(Supplied passage Opens)

Date: Mon, 11 Nov 2013 17:47:08 +0000
User-agent: Mozilla/5.0 (X11; Linux i686; rv:24.0) Gecko/20100101 Thunderbird/24.0

Hi Mike,

scdeploy (short circuit deploy) is a convenience to allow a simple way
to test deploy a package during package development in the same way rpm
natively supports --short-circuit for build/install.  In order to
achieve this you need to fabricate a .spec file based on the true spec
file. IIRC the idea is to build the package with normal rpm build and
the scdeploy rpm is created from the binary output in the staging area
produced by the build.

I don't think there's an easy way around this if you have a complex
.spec file other than letting it install more files than intended during
development testing.  Once your package is working, you can just run a
normal ./ltip -p _package_ and that will use your regular spec file from
start to end.

Regards, Stuart

On 10/11/13 22:50, Mike Nicholson wrote:
> I am fairly new to working with ltib and I was having some issues when
> creating a specfile and running scdeploy.  Running in scdeploy mode was
> causing a failure because the macros defined in the header of my spec
> file appeared to be undefined in the files section despite the macros
> working fine with prep and scbuild.   I now know that this is because
> f_scdeploy creates a temporary spec file and only preserves the %files
> section.
> 
>  
> 
> The files section is fairly complex for this package and I was trying to
> avoid hardcoding some commonly occurring substrings in the files list by
> defining some simple macros in the header. It appears ltib does not
> support this despite the fact that it is commonly used in spec files
> outside of ltib.
> 
>  
> 
> What is the reason for the fabricated spec file when running in scdeploy
> mode?  Is there a better way to avoid repeating myself in the files list
> that adheres to ltib conventions?

(Supplied passage Closes)

**Work required**
According to the email about scdeploy, which section of the spec file is the only one that f_scdeploy preserves in its temporary spec file?

(Information provided Opens)

"DD-r²SCAN": 4.62, "HISS": 3.94, "r²SCAN": 2.14}, "distance_between_the_minima_u½Å": {"HSE06": 11.92, "DD-r²SCAN": 10.47, "HISS": 9.93, "r²SCAN": 12.01}, "longest_move_of_an_atom_Å": {"HSE06": 0.97, "DD-r²SCAN": 0.99, "HISS": 0.96, "r²SCAN": 1.0}, "part_of_each_relaxation_energy_from_ions_beyond_the_cell_eV": 0.33, "states": [{"charge": 0, "net_spin_μB": 0, "structure_in_HSE06": "One O lies between the sites, with 1 O at 1.45 Å and 1 Sn at 2.04 Å. One Mg lies between the sites, with 4 O at 1.82 to 2.14 Å. One Sn lies about midway between a 4-fold site of Si and a 2-fold site of O, both empty, with 5 O at 1.92 to 2.26 Å. A 4-fold site of Si is empty, 1.57 Å from the O, 1.49 Å from the Mg and 2.17 Å from the Sn.", "relaxation_energy_eV": {"HSE06": 3.24, "DD-r²SCAN": 4.84, "HISS": 4.57, "r²SCAN": 2.18}, "phonon_energy_meV": {"HSE06": 27, "DD-r²SCAN": 43, "HISS": 43, "r²SCAN": 26}, "Huang_Rhys_factor": {"HSE06": 110.0, "DD-r²SCAN": 110.0, "HISS": 100.0, "r²SCAN": 74.0}}, {"charge": -1, "net_spin_μB": 1, "structure_in_HSE06": "One Mg lies 0.63 Å from a 4-fold site of Si, with 4 O at 1.82 to 2.01 Å. One Sn lies 0.40 Å from a 4-fold site of Si, with 4 O at 1.90 to 1.93 Å. Those two atoms are 3.29 Å apart.", "relaxation_energy_eV": {"HSE06": 3.77, "DD-r²SCAN": 4.51, "HISS": 4.24, "r²SCAN": 3.71}, "phonon_energy_meV": {"HSE06": 19, "DD-r²SCAN": 19, "HISS": 18, "r²SCAN": 19}, "Huang_Rhys_factor": {"HSE06": 180.0, "DD-r²SCAN": 230.0, "HISS": 210.0, "r²SCAN": 180.0}}], "electron_capture": {"reaction": "Mg_Si–Sn_Si(0) + e⁻ → Mg_Si–Sn_Si(-1)", "centre": "neutral", "energy_released_eV": {"HSE06": 4.57, "DD-r²SCAN": 5.96, "HISS": 5.03, "r²SCAN": 4.47}, "barrier_rests_on_an_extended_curve_in": "DD-r²SCAN and HISS", "barrier_on_the_curves_eV": {"HSE06": 0.3, "DD-r²SCAN": 0.09, "HISS": 0.01, "r²SCAN": 0.22}, "Marcus's_barrier_eV": {"HSE06": 0.08, "DD-r²SCAN": 0.09, "HISS": 0.02, "r²SCAN": 0.2}, "emitted_light_eV": {"HSE06": 0.8, "DD-r²SCAN": 1.44, "HISS": 0.79, "r²SCAN": 0.76}, "its_width_at_0_K_eV": {"HSE06": 0.53, "r²SCAN": 0.56}, "absorbed_light_that_frees_the_carrier_eV": {"HSE06": 7.81}, "doubts_on_the_cross_section": "In HSE06 the curves cross close to the minimum at which the coupling was taken, where a coupling that is linear in the move vanishes, so the cross-section may be off tenfold or more, mostly by being too small.", "direct_multiphonon_cross_section_at_300_K_cm²": {"HSE06": 8.2e-17, "r²SCAN": 1.8e-16}, "in_HSE06": {"coupling_eV_per_u½Å": 0.12, "coupling_taken_at": "Mg_Si–Sn_Si(0)", "Sommerfeld_factor_at_300_K": 1.0, "coefficient_at_300_K_cm³_per_s": 1.4e-09, "cross_section_cm²": {"150 K": 5.5e-17, "450 K": 1.3e-16}, "its_activation_energy_near_300_K_eV": 0.02}}, "hole_capture": {"reaction": "Mg_Si–Sn_Si(-1) + h⁺ → Mg_Si–Sn_Si(0)", "centre": "attractive", "energy_released_eV": {"HSE06": 3.25, "DD-r²SCAN": 4.62, "HISS": 3.94, "r²SCAN": 2.14}, "barrier_on_the_curves_eV": {"HSE06": 0.0, "DD-r²SCAN": 0.02, "HISS": 0.11, "r²SCAN": 0.0}, "Marcus's_barrier_eV": {"HSE06": 0.0, "DD-r²SCAN": 0.0, "HISS": 0.01, "r²SCAN": 0.06}, "absorbed_light_that_frees_the_carrier_eV": {"HSE06": 7.02, "DD-r²SCAN": 9.14, "HISS": 8.19, "r²SCAN": 5.85}, "no_cross_section": "No usable electron–phonon coupling was obtained."}, "agreement_between_methods": {"the_level_lies": {"in the gap's lower half": "HSE06, DD-r²SCAN, HISS and r²SCAN"}, "the_lower_barrier_on_the_curves_is": {"the hole's": "HSE06, DD-r²SCAN and r²SCAN", "the electron's": "HISS"}, "the_electron's_capture_is": {"inverted": "HSE06, DD-r²SCAN, HISS and r²SCAN"}, "the_hole's_capture_is": {"inverted": "HSE06", "not inverted": "DD-r²SCAN, HISS and r²SCAN"}, "range_of_λ_among_the_hybrids_as_percent_of_its_mean": 28}, "atoms_in_HSE06": {"orbital_that_takes_the_carrier": "By Löwdin's projections at x = 0.44 and one k-point, which can make like atoms differ, it has 47% on O1 (mostly p), 37% on O2 (mostly p) and 5% on Sn1 (mostly s), and 0% on the half of the atoms that is furthest from the defect.", "bonds_and_near_distances_that_change_most_Å_from_0_to_-1": ["O8–Mg1 2.136 → 3.046", "O3–Sn1 2.260 → 3.169", "O1–Mg1 2.919 → 2.010", "O2–O1 1.448 → 2.312", "O2–Mg1 2.131 → 1.909", "O1–Sn1 2.040 → 1.934"], "columns": "atom | place at x = 0, in Å from the defect's middle | move to x = 1, in Å | moments at x = 0 and 1, in μB | Bader charges likewise", "nearest_atoms": ["O1 | -0.15 -1.27 0.06 | 0.12 0.51 0.82 | 0.00 0.60 | -0.56 -0.88", "Mg1 | 1.27 1.10 -0.90 | -0.41 -0.53 0.55 | 0.00 0.00 | 1.77 1.75", "Sn1 | -1.51 -0.03 0.93 | -0.29 -0.20 0.49 | 0.00 0.02 | 2.64 2.58", "O2 | 0.47 -0.85 -1.19 | -0.11 -0.09 -0.21 | 0.00 0.32 | -0.94 -1.39", "O3 | -0.60 1.47 -0.49 | 0.13 0.37 -0.08 | 0.00 0.00 | -1.60 -1.66", "O4 | 2.07 0.64 0.67 | 0.38 0.09 -0.15 | 0.00 0.00 | -1.66 -1.66", "O5 | -3.13 0.55 0.08 | 0.04 -0.08 0.12 | 0.00 0.00 | -1.51 -1.49", "O6 | -1.54 1.07 2.52 | -0.33 -0.06 0.37 | 0.00 0.01 | -1.50 -1.50", "O7 | -2.34 -1.47 2.07 | -0.29 -0.27 0.19 | 0.00 0.00 | -1.53 -1.51", "O8 | 2.80 1.08 -2.39 | 0.15 -0.06 -0.12 | 0.00 0.00 | -1.70 -1.68"]}, "curves_in_HSE06": {"columns": "x | Q in u½Å | the cell's energy in eV above its own minimum, of Mg_Si–Sn_Si(0) | of Mg_Si–Sn_Si(-1). Brackets mark a point that the curve leaves out, as one charge's electrons are changing their state there or before it, and a dash one that wasn't obtained.", "points": ["-0.41 | -4.86 | 2.619 | (6.819)", "-0.31 | -3.66 | 1.416 | 5.519", "-0.21 | -2.49 | 0.619 | 4.589", "-0.12 | -1.38 | 0.179 | 3.974", "0.00 | 0.00 | 0.000 | 3.439", "0.11 | 1.32 | 0.137 | 2.927", "0.22 | 2.65 | 0.488 | 2.320", "0.33 | 3.97 | 0.958 | 1.740", "0.44 | 5.30 | 1.462 | 1.253", "0.56 | 6.62 | 1.934 | 0.853", "0.67 | 7.95 | 2.324 | 0.522", "0.78 | 9.27 | 2.591 | 0.256", "0.89 | 10.60 | 2.762 | 0.071", "1.00 | 11.92 | 2.906 | 0.000", "1.16 | 13.83 | 3.208 | 0.181", "1.29 | 15.34 | 3.629 | 0.621", "1.42 | 16.94 | 4.327 | 1.404", "1.57 | 18.66 | (5.393) | 2.571"]}, "repeats": {"HSE06_in_72_sites_at_one_k_point": {"note": "An atom ended 0.4 Å from its start.", "level_above_valence_band_eV": 3.34, "distance_u½Å": 14.96, "relaxation_energies_eV": [3.45, 3.91], "barriers_eV": {"electron": 0.13, "hole": 0.01}, "sum_of_that_cell's_own_two_relaxation_energies_at_those_structures_eV": {"HSE06 in our DFT code": 6.526, "HSE06 in VASP 6.6.1, at 600 eV": 6.492, "the RPA on HSE06's orbitals, in our DFT code, for which one k-point is rough, above all in a narrow gap": 6.383}}, "HSE06_in_288_sites_at_one_k_point": {"note": "An atom ended 0.3 Å from its start.", "level_above_valence_band_eV": 3.28, "distance_u½Å": 11.39, "relaxation_energies_eV": [3.3, 3.88], "barriers_eV": {"electron": 0.21, "hole": 0.0}, "cross_sections_at_300_K_cm²": {"electron": 2e-16, "hole": 1e-11}}}, "host_crystal": {"primitive_cell_Å": ["4.9192 0.0000 0.0000", "-2.4596 4.2602 0.0000", "0.0000 0.0000 5.4160"], "supercell_matrix": [[-2, 1, 0], [-2, -3, 0], [2, 1, 2]], "nearest_image_Å": 13, "means_over_directions_in_r²SCAN": {"optical_permittivity": 2.4, "static_permittivity": 4.5, "mean_longitudinal_optical_phonon_meV": 124}, "masses_of_one_band_and_valley_in_HSE06": {"electron": {"density_of_states": 0.49, "harmonic_mean": 0.49}, "hole": {"density_of_states": 4.2, "harmonic_mean": 3.0}}}, "notes_on_the_results": {"notes_with_values_in_HSE06_unless_they_name_another_method": ["In Mg_Si–Sn_Si(0), Mg has left its site.", "At the other charge's structure Mg_Si–Sn_Si(0) has a lower electronic state than the one whose values are given: by 0.76 eV in HSE06 (net spin 2 μB), 2.25 eV in DD-r²SCAN (net spin 2 μB), 1.62 eV in HISS (net spin 2 μB) and 0.47 eV in r²SCAN (net spin 2 μB).", "In HSE06 the carrier moves to other atoms on the way to the conduction band, and the curves follow it. Its first orbital might give a lower barrier.", "In HSE06, DD-r²SCAN, HISS and r²SCAN an atom moves by over 0.6 Å, so one straight vibration describes the change only roughly.", "In DD-r²SCAN and HISS an atom ended over 0.25 Å from its start, so the values are for another structure than HSE06's.", "In DD-r²SCAN and HISS the carrier changes its orbital on the defect between the minima. The curves keep to one orbital, so barriers beyond that change are less sure."]}, "run_times": ["HSE06 relaxation and search for lower electronic states in our DFT code, 3 runs (144 atoms): 18 to 31 s each on one H200.", "HSE06 in our DFT code: both charges' relaxations, the points of both curves, and the searches for lower electronic states, 3 runs (72 to 288 atoms): 156 to 667 s each on one H200.", "HSE06 relaxation of the perfect supercell, and band edges in the primitive cell, in our DFT code, 3 runs (72 to 288 atoms): 14 to 18 s each on one H200.", "HSE06 electron–phonon couplings with the band edges in our DFT code, 2 runs (144 to 288 atoms): 54 to 158 s each on one H200.", "DD-r²SCAN in our DFT code: both charges' relaxations, the points of both curves, and the searches for lower electronic states (144 atoms): 355 s on one H200.", "DD-r²SCAN relaxation of the perfect supercell, and band edges in the primitive cell, in our DFT code (144 atoms): 14 s on one H200.", "HISS in our DFT code: both charges' relaxations, the points of both curves, and the searches for lower electronic states (144 atoms): 434 s on one H200.", "HISS relaxation of the perfect supercell, and band edges in the primitive cell, in our DFT code (144 atoms): 24 s on one H200.", "r²SCAN in our DFT code: both charges' relaxations, the points of both curves, and the searches for lower electronic states (144 atoms): 472 s on 32 vCPUs (AMD EPYC).", "r²SCAN relaxation of the perfect supercell, and band edges in the primitive cell, in our DFT code (144 atoms): 10 s on 32 vCPUs (AMD EPYC).", "two points in the RPA on HSE06's orbitals in our DFT code, in the small cell, 2 runs (72 atoms): 131 to 198 s each on one H200."]}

(Information provided Closes)

**Expected answer**
The %files section.